Trifocal tensor estimation for n-view deep structure-from-motion

Structure-from-Motion (SfM) is the problem of recovering the 3D structure of a scene from n images of the same scene taken at different viewpoints. The 3D structure can be recovered by estimating the position of the cameras from which images were taken (camera pose) as well as depth measurements at each pixel of the images (depth map). SfM pipelines are useful in many applications spanning from autonomous driving to augmented reality. The number n of images used to infer a single depth map is crucial to reduce noise in the depth estimates and better handle occlusions. Neural networks have been used throughout the SfM pipeline to improve performance and robustenss. However, in the general case of n images neural networks typically do not take advantage of well known 3D geometric constraints. All the solutions proposed to alleviate this are limited to the base case of n = 2 views. In this work we propose an SfM pipeline for the general n-view case which efficiently couples neural networks with the use of 3D geometric constraints. The pipeline leverages the Trifocal tensor and presents a novel pose chaining algorithm to expand camera pose estimation to the general case of n images. We also provide a comparison between different Trifocal tensor estimation algorithms together with their implementation. We empirically show that our pipeline outperforms previous state-of-the-art SfM pipelines on the KITTI dataset while displaying promising results on ETH3D.

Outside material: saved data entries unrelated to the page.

Relaxed structures from a DFT study of Mn at the Σ11 (113)[1-10] symmetric tilt grain boundary in fcc Cu

They can include metastable forms and reference structures, such as a clean host or a free molecule. Learned potentials proposed many of the starting structures, and made any amorphous part.

A periodic cell (Cu175Mn, net moment 4.4 μB), relaxed in r2SCAN with the first 24 atoms held:
176
Lattice="5.0567 -8.3857 0 5.0567 8.3857 0 0 0 24.0057" pbc="T T T"
Cu 5.689 -6.271 0
Cu 1.896 -2.078 0
Cu 4.424 -2.078 0
Cu 6.953 -2.078 0
Cu 3.16 2.115 0
Cu 5.689 2.115 0
Cu 8.217 2.115 0
Cu 4.424 6.308 0
Cu 3.16 -3.997 1.195
Cu 5.689 -3.997 1.195
Cu 1.896 0.196 1.195
Cu 4.425 0.196 1.195
Cu 6.953 0.196 1.195
Cu 9.481 0.196 1.195
Cu 3.16 4.389 1.195
Cu 5.689 4.389 1.195
Cu 3.16 -3.997 22.811
Cu 5.689 -3.997 22.811
Cu 1.896 0.196 22.811
Cu 4.425 0.196 22.811
Cu 6.953 0.196 22.811
Cu 9.481 0.196 22.811
Cu 3.16 4.389 22.811
Cu 5.689 4.389 22.811
Cu 4.427 -5.914 2.201
Cu 3.163 -1.721 2.2
Cu 5.691 -1.722 2.201
Cu 8.219 -1.722 2.201
Cu 1.899 2.472 2.201
Cu 4.427 2.472 2.201
Cu 6.956 2.472 2.201
Cu 5.691 6.664 2.201
Cu 4.43 -3.623 3.325
Cu 6.957 -3.623 3.325
Cu 0.637 0.57 3.324
Cu 3.165 0.569 3.324
Cu 5.694 0.569 3.321
Cu 8.222 0.569 3.324
Cu 4.428 4.762 3.324
Cu 6.958 4.762 3.324
Cu 5.697 -5.534 4.371
Cu 1.905 -1.342 4.368
Cu 4.434 -1.342 4.369
Cu 6.96 -1.342 4.37
Cu 3.167 2.852 4.37
Cu 5.697 2.852 4.368
Cu 8.226 2.852 4.37
Cu 4.432 7.044 4.368
Cu 3.172 -3.242 5.468
Cu 5.699 -3.242 5.471
Cu 1.907 0.951 5.466
Cu 4.438 0.951 5.462
Cu 6.961 0.95 5.463
Cu 9.491 0.951 5.466
Cu 3.17 5.144 5.469
Cu 5.699 5.143 5.466
Cu 4.438 -5.148 6.528
Cu 6.967 -5.148 6.528
Cu 0.646 -0.958 6.52
Cu 3.177 -0.957 6.522
Cu 5.703 -0.957 6.527
Cu 8.229 -0.957 6.523
Cu 4.439 3.236 6.522
Cu 6.966 3.236 6.522
Cu 5.705 -7.049 7.614
Cu 1.914 -2.858 7.619
Cu 4.442 -2.856 7.628
Relaxed structures: YSc3AlN5

In YSc3AlN5, one Sc atom in 9 (site 3 of 3) was replaced by Mg or Mn. All runs used one cell of 30 atoms, in which the atoms and the lattice relaxed.

Mg substituting for Sc (site 3 of 3) in YSc3AlN5 (Cm), 1 in 9, relaxed in r2SCAN:
30
Lattice="-5.2756 -4.7794 -0.0083 -5.2756 4.7794 -0.0083 3.8261 0 -6.8122" pbc="T T T"
Sc -6.747 0 -6.777
Sc -1.473 -1.574 -6.74
Sc -1.473 1.574 -6.74
N -2.955 -3.171 -6.107
N -2.979 0 -6.112
N -2.955 3.171 -6.107
Al -4.348 -1.604 -5.535
Al 0.903 0 -5.51
Al -4.348 1.604 -5.535
N -0.378 -1.617 -4.901
N -5.697 0 -4.881
N -0.378 1.617 -4.901
Sc -1.943 -3.169 -4.147
Mg -1.973 0 -4.145
Sc -1.943 3.169 -4.147
N -3.287 -1.623 -3.485
N -8.565 0 -3.54
N -3.287 1.623 -3.485
Y -4.803 -3.196 -2.777
Y -4.749 0 -2.788
Y -4.803 3.196 -2.777
N -6.311 -1.589 -2.003
N -6.311 1.589 -2.003
N -1.018 0 -1.921
Sc -2.395 -1.595 -1.309
Sc -7.668 0 -1.297
Sc -2.395 1.595 -1.309
N -3.802 -3.188 -0.565
N -3.804 0 -0.557
N -3.802 3.188 -0.565

Mg substituting for Sc (site 3 of 3) in YSc3AlN5 (Cm), 1 in 9, relaxed in PBEsol:
30
Lattice="-5.2475 -4.7535 -0.0154 -5.2475 4.7535 -0.0154 3.7964 0 -6.7665" pbc="T T T"
Sc -1.485 -1.566 -6.71
Sc 3.765 0 -6.722
Sc -1.485 1.566 -6.71
N -2.945 -3.156 -6.075
N -2.971 0 -6.083
N -2.945 3.156 -6.075
Al -4.331 -1.594 -5.505
Al 0.898 0 -5.477
Al -4.331 1.594 -5.505
N -0.386 -1.61 -4.871
N -5.678 0 -4.855
N -0.386 1.61 -4.871
Sc -1.926 -3.153 -4.124
Mg -1.95 0 -4.119
Sc -1.926 3.153 -4.124
N -3.269 -1.618 -3.456
N -8.513 0 -3.515
N -3.269 1.618 -3.456
Y -4.779 -3.179 -2.764
Y -4.726 0 -2.775
Y -4.779 3.179 -2.764
N -6.279 -1.581 -1.998
N -6.279 1.581 -1.998
N -1.013 0 -1.906
Sc -2.393 -1.588 -1.31
Sc -7.638 0 -1.309
Sc -2.393 1.588 -1.31
N -3.789 -3.17 -0.576
N -3.791 0 -0.569
N -3.789 3.17 -0.576

Mn substituting for Sc (site 3 of 3) in YSc3AlN5 (Cm), 1 in 9, spin-polarized, relaxed in r2SCAN:
30
Lattice="-5.2599 -4.7547 -0.0322 -5.2599 4.7547 -0.0322 3.7839 0 -6.8253" pbc="T T T"
Sc -1.483 -1.56 -6.787
Sc -6.741 0 -6.831
Sc -1.483 1.56 -6.787
N -3.032 0 -6.212
N -3.013 -3.128 -6.118
N -3.013 3.128 -6.118
Al -4.274 -1.475 -5.631
Al -4.274 1.475 -5.631
Al 0.831 0 -5.504
N -5.661 0 -4.941
N -0.541 -1.448 -4.849
N -0.541 1.448 -4.849
Sc -1.947 -3.131 -4.184
Mn -1.952 0 -4.181
Sc -1.947 3.131 -4.184
N -3.262 -1.535 -3.594
N -8.544 0 -3.574
N -3.262 1.535 -3.594
Y -4.795 -3.173 -2.805
Y -4.751 0 -2.818
Y -4.795 3.173 -2.805
N -6.307 -1.592 -2.056
N -6.307 1.592 -2.056
N -0.979 0 -1.858
Sc -7.647 0 -1.406
Sc -2.372 -1.575 -1.275
Sc -2.372 1.575 -1.275
N -3.805 -3.152 -0.569
N -3.809 0 -0.585
N -3.805 3.152 -0.569

Mn substituting for Sc (site 3 of 3) in YSc3AlN5 (Cm), 1 in 9, spin-polarized, relaxed in PBEsol (doubtful):
30
Lattice="-5.2209 -4.7289 0.0046 -5.2209 4.7289 0.0046 3.803 0 -6.7161" pbc="T T T"
Sc -6.656 0 -6.667
Sc -1.424 -1.559 -6.641
Sc -1.424 1.559 -6.641
N -2.934 -3.139 -5.994
N -2.934 3.139 -5.994
N -2.901 0 -5.899
Al -4.215 -1.507 -5.441
Al 0.899 0 -5.411
Al -4.215 1.507 -5.441
N -0.489 -1.455 -4.753
N -5.62 0 -4.804
N -0.489 1.455 -4.753
Sc -1.885 -3.13 -4.081
Sc -1.885 3.13 -4.081
Mn -1.938 0 -4.04
N -3.21 -1.518 -3.514
N -3.21 1.518 -3.514
N -8.443 0 -3.426
Y -4.731 -3.152 -2.723
Y -4.704 0 -2.709
Y -4.731 3.152 -2.723
N -6.248 -1.578 -1.956
N -1.056 0 -2.028
N -6.248 1.578 -1.956
Sc -2.367 -1.578 -1.278
Sc -7.587 0 -1.309
Sc -2.367 1.578 -1.278
N -3.776 0 -0.55
N -3.767 -3.153 -0.53
N -3.767 3.153 -0.53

Structure-from-Motion (SfM ) è il problema che consiste nello stimare la struttura tridimensionale di una scena a partire da n immagini della stessa, scattate da diversi punti di vista. La struttura 3D può essere recuperata stimando la posizione delle fotocamere da cui sono state scattate le immagini (posa della camera) e stimando la profondità per ogni pixel (mappa di profondità). Gli algoritmi di SfM sono utili in molte applicazioni che spaziano dalla guida autonoma alla realtà aumentata. Il numero n di immagini usate per ricavare una singola mappa di profondità è un parametro cruciale che permette di ridurre il rumore nelle stime di profondità e di gestire meglio le occlusioni. Le reti neurali sono state utilizzate in tutte le fasi degli algoritmi SfM per migliorarne prestazioni e robustezza. Tuttavia, nel caso generale di n immagini le reti neurali spesso fanno un uso limitato o inefficiente di noti vincoli geometrici tridimensionali. Tutte le soluzioni proposte per alleviare questi svantaggi sono limitate al caso base di n = 2 immagini. In questo lavoro proponiamo un algoritmo SfM ad n immagini che accoppia in modo efficiente le reti neurali con l’uso di vincoli geometrici 3D. La nostra proposta sfrutta il tensore Trifocale e inlcude un nuovo algoritmo di concatenamento della posa per espandere la stima della posa delle camere al caso generale di n immagini. Oltre a ciò, forniamo anche un confronto tra diversi algoritmi di stima del tensore Trifocale insieme alla loro implementazione. Infine, mostriamo empiricamente che il nostro algoritmo proposto supera i precedenti algoritmi stato dell’arte di SfM sul dataset KITTI e ottiene risultati promettenti su quello di ETH3D.